§ Task statement:
In the material below, how many lines contain the word "moment"? The reply must be that number alone.

###

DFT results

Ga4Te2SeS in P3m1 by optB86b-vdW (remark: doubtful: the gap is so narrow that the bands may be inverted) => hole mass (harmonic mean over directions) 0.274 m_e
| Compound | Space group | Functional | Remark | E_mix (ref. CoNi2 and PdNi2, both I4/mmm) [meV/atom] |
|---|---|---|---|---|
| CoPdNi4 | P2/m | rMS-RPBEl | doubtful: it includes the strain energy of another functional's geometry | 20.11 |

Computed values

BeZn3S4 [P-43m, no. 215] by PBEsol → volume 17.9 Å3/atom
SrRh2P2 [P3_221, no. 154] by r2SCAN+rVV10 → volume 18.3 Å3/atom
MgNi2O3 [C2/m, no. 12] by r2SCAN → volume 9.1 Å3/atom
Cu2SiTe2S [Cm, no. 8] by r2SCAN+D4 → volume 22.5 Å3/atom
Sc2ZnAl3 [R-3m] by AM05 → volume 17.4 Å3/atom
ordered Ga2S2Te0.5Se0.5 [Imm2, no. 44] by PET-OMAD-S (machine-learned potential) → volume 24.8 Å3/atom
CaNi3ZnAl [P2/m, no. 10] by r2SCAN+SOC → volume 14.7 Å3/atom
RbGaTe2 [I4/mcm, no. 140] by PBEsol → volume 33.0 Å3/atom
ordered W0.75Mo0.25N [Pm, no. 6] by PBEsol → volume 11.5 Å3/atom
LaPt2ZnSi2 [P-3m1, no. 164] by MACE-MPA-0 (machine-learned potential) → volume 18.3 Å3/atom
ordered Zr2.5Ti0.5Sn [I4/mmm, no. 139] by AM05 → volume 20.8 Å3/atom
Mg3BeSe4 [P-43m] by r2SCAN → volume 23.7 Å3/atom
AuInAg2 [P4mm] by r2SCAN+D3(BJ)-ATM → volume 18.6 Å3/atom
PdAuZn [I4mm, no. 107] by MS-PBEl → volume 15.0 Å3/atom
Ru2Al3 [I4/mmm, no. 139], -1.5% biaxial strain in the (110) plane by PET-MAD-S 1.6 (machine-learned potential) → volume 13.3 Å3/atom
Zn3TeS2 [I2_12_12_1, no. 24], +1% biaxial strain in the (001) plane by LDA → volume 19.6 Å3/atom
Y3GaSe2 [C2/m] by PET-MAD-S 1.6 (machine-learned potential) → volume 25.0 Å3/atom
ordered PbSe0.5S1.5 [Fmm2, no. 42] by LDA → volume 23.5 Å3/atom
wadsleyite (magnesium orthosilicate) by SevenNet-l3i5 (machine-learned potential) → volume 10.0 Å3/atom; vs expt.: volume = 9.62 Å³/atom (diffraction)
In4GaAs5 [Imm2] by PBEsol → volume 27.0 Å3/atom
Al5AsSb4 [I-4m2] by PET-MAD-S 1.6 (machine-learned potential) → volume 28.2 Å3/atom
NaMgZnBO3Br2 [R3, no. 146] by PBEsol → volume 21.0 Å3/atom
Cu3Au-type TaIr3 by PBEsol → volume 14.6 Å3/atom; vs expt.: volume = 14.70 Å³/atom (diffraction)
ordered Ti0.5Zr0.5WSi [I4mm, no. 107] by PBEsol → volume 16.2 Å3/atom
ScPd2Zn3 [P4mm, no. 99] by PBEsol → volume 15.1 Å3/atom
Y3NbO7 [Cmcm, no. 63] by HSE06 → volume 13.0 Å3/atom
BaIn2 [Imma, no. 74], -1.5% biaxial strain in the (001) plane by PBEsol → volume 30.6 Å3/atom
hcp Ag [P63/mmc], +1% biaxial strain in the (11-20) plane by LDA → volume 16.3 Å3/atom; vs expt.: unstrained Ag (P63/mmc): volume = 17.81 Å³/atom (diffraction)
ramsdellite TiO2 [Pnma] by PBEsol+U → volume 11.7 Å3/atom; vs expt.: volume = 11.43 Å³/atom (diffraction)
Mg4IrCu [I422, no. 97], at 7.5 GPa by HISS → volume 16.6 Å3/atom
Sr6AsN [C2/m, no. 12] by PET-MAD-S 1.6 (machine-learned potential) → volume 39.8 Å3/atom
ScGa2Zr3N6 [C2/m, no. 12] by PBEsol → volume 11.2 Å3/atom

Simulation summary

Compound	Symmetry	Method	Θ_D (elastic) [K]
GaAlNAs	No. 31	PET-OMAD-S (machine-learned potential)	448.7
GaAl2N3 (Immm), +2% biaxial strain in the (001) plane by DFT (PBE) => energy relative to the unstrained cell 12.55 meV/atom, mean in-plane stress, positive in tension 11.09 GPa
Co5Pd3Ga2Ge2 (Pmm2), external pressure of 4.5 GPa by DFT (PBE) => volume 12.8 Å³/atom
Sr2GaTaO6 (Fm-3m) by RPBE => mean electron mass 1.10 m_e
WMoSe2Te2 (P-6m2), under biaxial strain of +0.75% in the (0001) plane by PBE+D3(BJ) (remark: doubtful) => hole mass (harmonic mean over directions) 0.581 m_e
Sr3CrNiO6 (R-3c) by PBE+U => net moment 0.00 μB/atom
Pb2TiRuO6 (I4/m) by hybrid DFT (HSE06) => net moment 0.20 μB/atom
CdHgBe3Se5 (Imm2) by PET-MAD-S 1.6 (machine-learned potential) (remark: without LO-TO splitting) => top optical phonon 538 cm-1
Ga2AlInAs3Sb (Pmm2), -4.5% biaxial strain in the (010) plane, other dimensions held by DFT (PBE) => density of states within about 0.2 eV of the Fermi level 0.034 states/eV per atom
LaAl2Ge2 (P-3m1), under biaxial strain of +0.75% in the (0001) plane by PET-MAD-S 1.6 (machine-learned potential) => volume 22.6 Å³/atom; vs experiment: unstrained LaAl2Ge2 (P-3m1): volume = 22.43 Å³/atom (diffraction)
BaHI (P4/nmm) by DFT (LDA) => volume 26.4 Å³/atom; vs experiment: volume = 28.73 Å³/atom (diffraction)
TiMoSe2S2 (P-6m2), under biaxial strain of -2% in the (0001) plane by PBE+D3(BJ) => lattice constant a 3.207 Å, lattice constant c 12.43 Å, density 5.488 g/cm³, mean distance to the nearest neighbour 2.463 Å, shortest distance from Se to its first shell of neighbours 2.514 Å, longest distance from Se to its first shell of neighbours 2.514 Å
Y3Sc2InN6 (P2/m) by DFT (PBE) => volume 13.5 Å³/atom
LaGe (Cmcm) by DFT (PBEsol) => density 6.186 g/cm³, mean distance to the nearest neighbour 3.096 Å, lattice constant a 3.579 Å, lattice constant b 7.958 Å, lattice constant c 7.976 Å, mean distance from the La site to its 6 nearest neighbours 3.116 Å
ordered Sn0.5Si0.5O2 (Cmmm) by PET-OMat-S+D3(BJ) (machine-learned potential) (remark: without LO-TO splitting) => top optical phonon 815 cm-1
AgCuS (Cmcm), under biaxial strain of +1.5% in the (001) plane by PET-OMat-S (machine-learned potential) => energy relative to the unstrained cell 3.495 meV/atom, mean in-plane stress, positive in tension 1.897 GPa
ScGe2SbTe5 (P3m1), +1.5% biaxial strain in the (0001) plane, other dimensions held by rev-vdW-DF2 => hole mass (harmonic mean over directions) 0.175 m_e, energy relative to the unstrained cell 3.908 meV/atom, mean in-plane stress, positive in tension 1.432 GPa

###

§ Response box:
2